*What is being asked*. From the entries below, please gather each line containing the string "barriers".

[Stored items]
Computed values

According to hybrid DFT (HSE06), Rh-site Pd (PdRh) in trigonal CoRhRu (P3m1) (1 in every 9 substituted) (remark: doubtful: it includes the strain energy of another functional's geometry) has a ΔE$_{sub}$ of 0.14 eV. According to DFT (PBEsol), a neutral Ba vacancy in NaBaIrH6 (F-43m) (72-atom cell, from the pure elements) has a defect formation enthalpy ΔH$_f$ of 7.98 eV. According to DFT (r2SCAN), orthorhombic GaAl$_5$In$_2$Sb$_2$As$_6$ (Fmm2) has a calculated electronic band gap of 1.06 eV. At the vdW-DF-C09 level, the (001) surface of Ta2Pt (I4/mmm) (12.7 Å film) (remark: doubtful: it includes the strain energy of another functional's geometry) shows a γ$_{surf}$ of 3.88 J m-2. According to r²SCAN+rVV10, a neutral Ni vacancy defect (VNi) in tetragonal NiBa$_2$O$_4$ (I4/mmm) (relative to the pure elements, supercell of 35 atoms) has a defect formation enthalpy ΔH$_f$ of 4.49 eV. At the DFT (r2SCAN) level, Pb-site Bi (BiPb) (site 2 of 3) in monoclinic HgSn$_2$Pb$_3$Te$_6$ (Pm) (1 in every 6 substituted) shows a ΔE$_{sub}$ of 0.54 eV. According to BEEF-vdW, a (11$\bar{2}$0)-oriented trigonal TiLiTe$_2$ surface (P$\bar{3}$m1) (slab thickness = 9.7 Å) (remark: doubtful: it includes the strain energy of another functional's geometry) has a γ$_{surf}$ of 0.44 J m-2. At the DFT (r2SCAN) level, a neutral Al vacancy defect (VAl) (next to 4 Cu and 4 Rh) in orthorhombic Al$_4$CuRh$_3$ (Pmmm) (relative to the pure elements, supercell of 32 atoms) shows a defect formation enthalpy ΔH$_f$ of 2.24 eV. According to DFT (LDA), a neutral Te-on-Ge antisite (TeGe) (site 1 of 5) in monoclinic SnGe$_7$Te$_8$ (Pm) (relative to the pure elements, supercell of 32 atoms) (remark: doubtful: it includes the strain energy of another functional's geometry) has a defect formation enthalpy ΔH$_f$ of 0.42 eV. At the HSE12 level, cubic NiIrBa$_2$O$_6$ (Fm$\bar{3}$m) shows a calculated largest eigenvalue gap in the neighborhood of the Fermi level of 2.025 eV, a calculated energy gap between occupied and unoccupied states of 2.025 eV and a largest local magnetic moment (spin contribution) of 1.780 Bohr magnetons. At the DFT (PBEsol) level, a (100)-oriented tetragonal CdBaAsF surface (P4/nmm) (slab thickness = 10.9 Å) shows a calculated smallest valence-to-conduction band gap at the same k-point of 0.926 eV. According to r²SCAN+rVV10, a (110)-oriented cubic CoRuMnV surface (F$\bar{4}$3m) (slab thickness = 6.2 Å) (remark: doubtful) has a density of states N(E) averaged over approximately E$_F$ ± 0.2 eV of 0.813 states/eV per atom, a spin polarization near E$_F$ of -28.79 % and a largest local magnetic moment (spin contribution) of 3.995 Bohr magnetons. At the hybrid DFT (HSE06) level, an ultrathin sheet of ZrBrCl (remark: doubtful) shows an IP of 4.34 eV. At the PET-OMat-S (machine-learned potential) level, a (100)-oriented monoclinic Zn$_5$Pd$_6$Fe surface (C2/m) (slab thickness = 19.6 Å) shows a γ$_{surf}$ of 1.07 J m-2. At the MACE-MPA-0 (machine-learned potential) level, BaCuAgO2 (C2/c) shows a bulk modulus B$_0$ of 51 GPa. According to DFT (r2SCAN), the (110) surface of Hf3MnIr2 (P4/mmm) (9.2 Å film) has a magnetization M of 0.28 μB per atom. According to PET-OMat-S (machine-learned potential), a (11$\bar{2}$0)-oriented trigonal HgCd$_2$SSe$_2$ surface (P3m1) (slab thickness = 8.5 Å) has a γ$_{surf}$ of 0.22 J m-2. According to OFR2, Ag-site Au (AuAg) in hexagonal AgTi$_4$C$_3$ (P6$_3$/mmc) (25% Au-doped) has a density of states N(E) averaged over approximately E$_F$ ± 0.4 eV of 0.444 states/eV per atom. At the HISS level, the (001) surface of Ba2P (Fd-3m) (13.1 Å film) shows a calculated electronic band gap of 0.00 eV. At the rVV10 level, an ultrathin sheet of monoclinic Pt$_2$IrS$_6$ (C2/m) (N = 2 layers) shows an energy of cleavage of 0.50 J m-2. According to DFT (r2SCAN), O substituting for S (site 1 of 2) in Ag2HgSnS3Se (Cm) (1 in 12) has a length of lattice vector a of 8.171 Å, a cell parameter along the b axis of 8.106 Å, a cell length c of 7.245 Å, an average distance from the dopant site to its 4 nearest neighbors of 2.275 Å and a lattice volume change on a per-atom basis of -2.695 %. At the hybrid DFT (HSE06) level, CdZn2S3 (Cc) shows a calculated electronic band gap of 2.84 eV. According to DFT (r2SCAN), tetragonal Sn$_2$Si$_3$C$_2$Ge$_3$ (I$\bar{4}$m2) has a density of states N(E) averaged over approximately E$_F$ ± 0.2 eV of 0.097 states/eV per atom. At the DFT (r2SCAN) level, a neutral Sc vacancy in Sc2NbB6 (P6/mmm) (27-atom cell, from the pure elements) shows a defect formation enthalpy ΔH$_f$ of 5.23 eV.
DFT results

- reaction AlCpCl2* → AlCpCl* + Cl* on Al/Ni-terminated NiAl(110): optB88-vdW//rev-vdW-DF2 (remark: this method puts whole depositions too far uphill) surface reaction energy ΔE, each adsorbate in its own cell 0.35 eV
- short-circuited W(110)/Hf0.5Zr0.5O2(001)/W(110) capacitor with a polar Pca2_1 film, 8 cation planes thick, ordered alloy, bcc W strained to fit the film, abrupt single-domain model, polarization counted from cubic fluorite, with 1/6 O added for each outermost cation at its top interface, polarized toward the top interface, at the interface that the polarization points away from: r2SCAN+rVV10 (remark: not checked against measurements) number of contacts per unit area between film Zr and electrode W atoms 13.9 per nm², length of the shortest contact between zirconium in the film and tungsten in the electrode 2.94 Å, average Zr(film)–W(electrode) contact distance 3.42 Å
- aqueous HF + H3O⁺ etch step on SiN_x (cage cluster Si4(NH)6, Si-N bond broken at corner SiH-NH, other corners H-passivated), 3 further explicit waters, etchant at 1 mol/L, its parts already together, associative path: r2SCAN-D4/SMD//B3LYP-D4 (remark: this method missed its lab check; in ωB97M-V/SMD the path only runs downhill; ωB97M-V's Si-N barriers are far below those from measured etch rates) ΔG‡(25 °C, largest rise from reactants or any earlier minimum) 0.0 kJ/mol, log10 of the reaction rate per bond in 1/s from the Eyring equation at 25 °C with the preassociated etchant complex at 1 M 12.8
- stepped 4H-SiC(0001) surface with bilayer steps, H-terminated except at the reaction site, reaction Cl* + H* → HCl(g) (recombinative desorption) at an atom of a step's edge and the lower terrace's nearest (C-Cl and Si-H), 2.62 nm² cell: transition-state theory on rev-vdW-DF2//r2SCAN+rVV10 (remark: r2SCAN+rVV10 missed its lab check on barriers) lg(k/s⁻¹) at 1100 °C 5.8, lg(k/s⁻¹) at 1350 °C 7.1, lg(k/s⁻¹) at 1600 °C 8.0
- isolated Cd⁰–Au⁰ atom pair, lowest electronic state found, relative to the separate atoms: scalar-relativistic r2SCAN (remark: not checked against measurements) interatomic potential at 1.5 Å 36.00 eV, interatomic potential at 1.6 Å 22.75 eV, interatomic potential at 1.8 Å 8.289 eV, interatomic potential at 2 Å 2.157 eV, interatomic potential at 2.2 Å -0.287 eV, interatomic potential at 2.4 Å -1.110 eV
- amorphous Ga-Zn oxide (Ga:Zn = 5:1), O atom (neighbours Ga at 1.84 Å (which has 4 O), Ga at 1.87 Å (4 O), Ga at 1.93 Å (5 O)), defect-free, quenched sample 2: LAK ΔSCF on r2SCAN geometries (remark: not checked against measurements; a learned potential made the glass) ΔBE(O 1s) relative to the O mean in the defect-free film 0.10 eV
- rupture of the Si–N bond of Si(NH2)2F-NHSiH3 (a model cluster for silicon nitride) by a water molecule with the aid of ethane-1,2-diamine in aqueous solution, 3 further explicit waters, etchant at 1 mol/L, an alternative to the lowest path found, associative path: LC-ωPBE-D3(BJ)/SMD//B3LYP-D4 (remark: this method missed its lab check; ωB97M-V's Si-N barriers are far below those from measured etch rates) ΔG‡(25 °C, largest rise from reactants or any earlier minimum) 63.9 kJ/mol
- gaseous Si(iPr)Cl3, name: trichloro(isopropyl)silane: ωB97M-V//ωB97X-D3(BJ) cation energy change on optimisation from the neutral molecule's geometry -0.91 eV
- F on O's site in amorphous Ga-Zn oxide (Ga:Zn = 1:1), at an O site originally bonded to Ga at 1.80 Å, Zn at 1.85 Å, Zn at 1.96 Å: r²SCAN (remark: a learned potential made the glass; not checked against measurements; one site in one model; the ion has left its site, so it's more like an interstitial near a neutral vacancy; includes a lasting rearrangement of the glass) charge-state transition level (-/+) under the CBM -0.28 eV
- CH3C(O)CHC(CH2)O on Si-terminated CoSi2(111): rev-vdW-DF2 nearest surface Si distance from adsorbate C 2.00 Å, nearest surface Si distance from adsorbate O 1.78 Å, nearest surface Co distance from adsorbate O 2.08 Å, longest intra-adsorbate C-C bond length 1.49 Å, longest carbon-oxygen bond length in the adsorbate 1.34 Å
- fragmentation of a free Li(OAc) molecule into Li⁺ + OAc⁻ by inelastic electron scattering: ωB97M-V//ωB97X-D3(BJ) (remark: not checked against measurements) thermochemical threshold at 0 K 7.39 eV
- clean (0001) facet of Ru, reaction MeSH → SMe* + H* (by S-H scission; MeSH = methanethiol), 1.01 nm² cell, gas at 10 Pa: transition-state theory on rev-vdW-DF2//r2SCAN+rVV10 (remark: this method missed its lab check on sticking probabilities) log10(net TOF / s⁻¹) at 150 °C, without competing reactions 4.6, log10(net TOF / s⁻¹) at 250 °C, without competing reactions 4.5, log10(net TOF / s⁻¹) at 350 °C, without competing reactions 4.5, log10(net TOF / s⁻¹) at 450 °C, without competing reactions 4.5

DFT results

Within r²SCAN, SrPdGe3 [I4mm] is found to have a colour CIELAB (L*) of 75, a colour CIELAB (a*) of 3, a colour CIELAB (b*) of -3 and a colour CIELAB (C*) of 4. Within r²SCAN, B6C3NbTh2 [P6/mmm] is found to have a colour CIELAB (L*) of 73, a colour CIELAB (a*) of 9, a colour CIELAB (b*) of 7 and a colour CIELAB (C*) of 12. Ca3InPd3 [Cmcm] was studied in r²SCAN, where its colour CIELAB (L*) equals 77, its colour CIELAB (a*) equals 7, its colour CIELAB (b*) equals 6 and its colour CIELAB (C*) equals 10. Within r²SCAN, Y2NiAl2 [Immm] is found to have a colour CIELAB (L*) of 76, a colour CIELAB (a*) of -2, a colour CIELAB (b*) of 6 and a colour CIELAB (C*) of 6. AgTaNbS4 [P3m1] was studied in r²SCAN+rVV10, where its colour CIELAB (L*) equals 63, its colour CIELAB (a*) equals 1, its colour CIELAB (b*) equals -7 and its colour CIELAB (C*) equals 7. Within r²SCAN, NiZnGa [Pmmm] is found to have a colour CIELAB (L*) of 70, a colour CIELAB (a*) of 12, a colour CIELAB (b*) of 6 and a colour CIELAB (C*) of 13. Ba4Pd2Au [I-42d] was studied in r²SCAN, where its colour CIELAB (L*) equals 66, its colour CIELAB (a*) equals 12, its colour CIELAB (b*) equals -5 and its colour CIELAB (C*) equals 14. Within r²SCAN, hcp Ag [P63/mmc] is found to have a colour CIELAB (L*) of 97, a colour CIELAB (a*) of 0.00, a colour CIELAB (b*) of 2 and a colour CIELAB (C*) of 2. Within r²SCAN, Ca6SbSi2 [Immm] is found to have a colour CIELAB (L*) of 68, a colour CIELAB (a*) of 4, a colour CIELAB (b*) of -10 and a colour CIELAB (C*) of 11. O6PaRb2W [Fm-3m] was studied in r²SCAN, where its colour CIELAB (L*) equals 35, its colour CIELAB (a*) equals 1, its colour CIELAB (b*) equals -11 and its colour CIELAB (C*) equals 11. AsGaSr [Pnma] was studied in r²SCAN+rVV10, where its colour CIELAB (L*) equals 70, its colour CIELAB (a*) equals 1, its colour CIELAB (b*) equals -3 and its colour CIELAB (C*) equals 4. ZrRh2In2 [P-3m1] was studied in r²SCAN, where its colour CIELAB (L*) equals 74, its colour CIELAB (a*) equals 2, its colour CIELAB (b*) equals -2 and its colour CIELAB (C*) equals 3. RhTa6W [I4/mmm] was studied in r²SCAN, where its colour CIELAB (L*) equals 81, its colour CIELAB (a*) equals 2, its colour CIELAB (b*) equals 3 and its colour CIELAB (C*) equals 4. Within r²SCAN, RuV3 [Immm] is found to have a colour CIELAB (L*) of 82, a colour CIELAB (a*) of 1, a colour CIELAB (b*) of 1 and a colour CIELAB (C*) of 2. Ba8Bi4O3 [I4/mmm] was studied in r²SCAN+rVV10, where its colour CIELAB (L*) equals 58, its colour CIELAB (a*) equals -7, its colour CIELAB (b*) equals -2 and its colour CIELAB (C*) equals 7. CuFr2O2 [I4/mmm] was studied in r²SCAN+rVV10, where its colour CIELAB (L*) equals 56, its colour CIELAB (a*) equals 7, its colour CIELAB (b*) equals 43 and its colour CIELAB (C*) equals 44. Within r²SCAN, NiPd2Pt [P4/mmm] is found to have a colour CIELAB (L*) of 89, a colour CIELAB (a*) of -1, a colour CIELAB (b*) of 5 and a colour CIELAB (C*) of 6. Within r²SCAN, Al3BaPd [I4mm] is found to have a colour CIELAB (L*) of 81, a colour CIELAB (a*) of 4, a colour CIELAB (b*) of 7 and a colour CIELAB (C*) of 8. CuRu5V4 [P4/mmm] was studied in r²SCAN, where its colour CIELAB (L*) equals 84, its colour CIELAB (a*) equals -1, its colour CIELAB (b*) equals -1 and its colour CIELAB (C*) equals 1. Rh3Sn [I4/mmm] was studied in r²SCAN, where its colour CIELAB (L*) equals 85, its colour CIELAB (a*) equals 0.00, its colour CIELAB (b*) equals 2 and its colour CIELAB (C*) equals 2. In2SnZn2 [P4/mbm] was studied in r²SCAN, where its colour CIELAB (L*) equals 95, its colour CIELAB (a*) equals 0.00, its colour CIELAB (b*) equals 0.00 and its colour CIELAB (C*) equals 0.00. Within r²SCAN, Ge2LaRhZn [I-4m2] is found to have a colour CIELAB (L*) of 76, a colour CIELAB (a*) of -1, a colour CIELAB (b*) of 1 and a colour CIELAB (C*) of 2. Mg2PtSi [P63/mmc] was studied in r²SCAN, where its colour CIELAB (L*) equals 75, its colour CIELAB (a*) equals -2, its colour CIELAB (b*) equals 3 and its colour CIELAB (C*) equals 3. AgCu4Yb [F-43m] was studied in r²SCAN, where its colour CIELAB (L*) equals 80, its colour CIELAB (a*) equals 4, its colour CIELAB (b*) equals 1 and its colour CIELAB (C*) equals 4.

Calculated properties

HLE17 predicts that Ta5NbAs3P3 (#156) has a density of states within about 0.4 eV of the Fermi energy of 0.328 states/eV per atom. PBEsol gives a ZrAuIn(11-20) slab (#186) (4.6 Å thick film) a vacuum work function of 4.41 eV. HSE06 predicts that a LaPtAlSi2(1 0 0) slab (#107) (8.7 Å thick film) has a density of states within about 0.2 eV of the Fermi energy of 0.322 states/eV per atom. PBEsol predicts that neutral antisite Hf on the Ru sublattice (Hf_Ru) in HfRu2FeC (#123) (30-site supercell) has a density of states within about 0.4 eV of the Fermi energy of 0.551 states/eV per atom. HSE06 predicts that Bi on the Sn site (Bi_Sn) in strontium orthostannate (#138) (site fraction 1/4) (remark: doubtful) has a total magnetic moment per cell of 0.500 μB and a highest spin moment of any atom of 0.107 μB. HSE06 gives Au substituting for Pd (site 2 of 3) in Lu3Pd4 (R-3) (1 in 16) an energy of substitution of 0.58 eV. PET-OMat-S (machine-learned potential) gives CuFeCoSn2 (Pmma) a K0 of 96 GPa. r2SCAN gives an ultrathin sheet of Re2SSeTe2 (#2) (2 ML) a VBM depth below vacuum of 5.10 eV. rev-vdW-DF2 gives a BaPt2Al2(1 0 0) slab (#129) (4.4 Å thick film) (remark: doubtful: it includes the strain energy of another functional's geometry) a specific surface energy of 0.96 J/m². HSE06 predicts that a Ta3MoSi2(1 1 0) slab (#42) (8.7 Å thick film) has a theoretical bandgap of 0.00 eV. PBEsol gives Sn on the In site (Sn_In) in InAl5N5As (#156) (site fraction 1/4) a density of states within about 0.4 eV of the Fermi energy of 0.097 states/eV per atom. HSE06 predicts that a LuAgTe2(11-20) slab (#164) (10.6 Å thick film) has a specific surface energy of 0.50 J/m². WC gives a BaSr3Pd(1 1 0) slab (#36) (7.4 Å thick film) a vacuum work function of 1.02 eV. HSE06 predicts that a B4CO4(1 1 0) slab (#82) (4.0 Å thick film) has a theoretical bandgap of 5.17 eV. PBE0 predicts that Th2Tl2Au2SeS5 (#38) has a median optical transition energy of 6.085 eV. rVV10+SOC gives Mn on the Sc site (Mn_Sc) in 2H-ScCuO2 (#194) (site fraction 1/8) a total magnetic moment per cell of 3.998 μB, a highest spin moment of any atom of 3.648 μB and a largest magnitude of the atomic orbital moment μL of 0.019 μB. BEEF-vdW predicts that IrRhZnSi (#216) has a theoretical bandgap of 0.00 eV. PET-MAD-S 1.6 (machine-learned potential) gives a neutral Hf vacancy defect (Vac_Hf) (next to 2 Al and 8 Ge) in Hf4AlGe7 (#5) (48-atom supercell, elemental reference states) a defect formation enthalpy ΔHf of 2.37 eV. rVV10 gives Nb2Pt3S8Se2 (#164) an a of 3.573 Å and a c of 27.70 Å. PBEsol gives AuSn4Sb (#15) a minimum nearest-neighbour distance of 2.740 Å. MACE-MPA-0 (machine-learned potential) gives O on the C site (O_C) in Ta2GaC MAX phase (site fraction 1/8) an energy of substitution of -1.07 eV. HSE06 predicts that a BaSrCrO4(1 0 0) slab (#11) (11.1 Å thick film) has a highest spin moment of any atom of 1.599 μB. HSE06 gives KHg4BiAs2 (#99) (remark: doubtful: it includes the strain energy of another functional's geometry) an E_form of 0.00 eV atom⁻¹. r2SCAN gives neutral antisite Ca on the Pt sublattice (Ca_Pt) (4-fold site) in Ca2Pt3CuAl4 (#115) (30-site supercell) an avg. 1NN radial relaxation around the defect (+ outward, − inward) of 0.313 Å and a largest displacement of a host atom of 0.359 Å. r2SCAN gives Nb on the Ti site (Nb_Ti) (site 2 of 3) in Ti5In6 (#12) (site fraction 1/15) a density of states within about 0.4 eV of the Fermi energy of 0.740 states/eV per atom. r2SCAN gives Mo on the Hf site (Mo_Hf) in Hf2TaPt9 (#123) (site fraction 1/4) a density of states within about 0.4 eV of the Fermi energy of 0.380 states/eV per atom, a spin polarization near EF of 33.21 %, a total magnetic moment per cell of 3.882 μB and a highest spin moment of any atom of 2.511 μB. r2SCAN gives Ba2SnPbOs2O12 (#5) an average volume per atom of 16.4 Å3/atom. HISS gives a CdC4N2H4Cl2(1 0 0) slab (#12) (5.8 Å thick film) a theoretical bandgap of 4.04 eV. As measured, Ca3N2 (α, anti-bixbyite, Ia-3) has a band gap of 1.55 eV. GW (G₀W₀@r2SCAN) gives Ca3N2 (C2/m) a theoretical bandgap of 2.15 eV. PBEsol predicts that neutral antisite Ag on the Sc sublattice (Ag_Sc) (14-fold site) in Sc4Pd2AgGa (#166) (32-atom supercell, elemental reference states) has a defect formation enthalpy ΔHf of 0.72 eV. When NbTe2 (C2/m) is measured, the band gap is 0 eV (a metal, no gap). HSEsol predicts that niobium ditelluride (#187) has a theoretical bandgap of 0.00 eV. PBEsol+D3(BJ) gives Ge on the Al site (Ge_Al) in Li5AlS4 (#11) (site fraction 1/4) (remark: doubtful: it includes the strain energy of another functional's geometry) an energy of substitution of 2.98 eV.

*The answer*.
- aqueous HF + H3O⁺ etch step on SiN_x (cage cluster Si4(NH)6, Si-N bond broken at corner SiH-NH, other corners H-passivated), 3 further explicit waters, etchant at 1 mol/L, its parts already together, associative path: r2SCAN-D4/SMD//B3LYP-D4 (remark: this method missed its lab check; in ωB97M-V/SMD the path only runs downhill; ωB97M-V's Si-N barriers are far below those from measured etch rates) ΔG‡(25 °C, largest rise from reactants or any earlier minimum) 0.0 kJ/mol, log10 of the reaction rate per bond in 1/s from the Eyring equation at 25 °C with the preassociated etchant complex at 1 M 12.8
- stepped 4H-SiC(0001) surface with bilayer steps, H-terminated except at the reaction site, reaction Cl* + H* → HCl(g) (recombinative desorption) at an atom of a step's edge and the lower terrace's nearest (C-Cl and Si-H), 2.62 nm² cell: transition-state theory on rev-vdW-DF2//r2SCAN+rVV10 (remark: r2SCAN+rVV10 missed its lab check on barriers) lg(k/s⁻¹) at 1100 °C 5.8, lg(k/s⁻¹) at 1350 °C 7.1, lg(k/s⁻¹) at 1600 °C 8.0
- rupture of the Si–N bond of Si(NH2)2F-NHSiH3 (a model cluster for silicon nitride) by a water molecule with the aid of ethane-1,2-diamine in aqueous solution, 3 further explicit waters, etchant at 1 mol/L, an alternative to the lowest path found, associative path: LC-ωPBE-D3(BJ)/SMD//B3LYP-D4 (remark: this method missed its lab check; ωB97M-V's Si-N barriers are far below those from measured etch rates) ΔG‡(25 °C, largest rise from reactants or any earlier minimum) 63.9 kJ/mol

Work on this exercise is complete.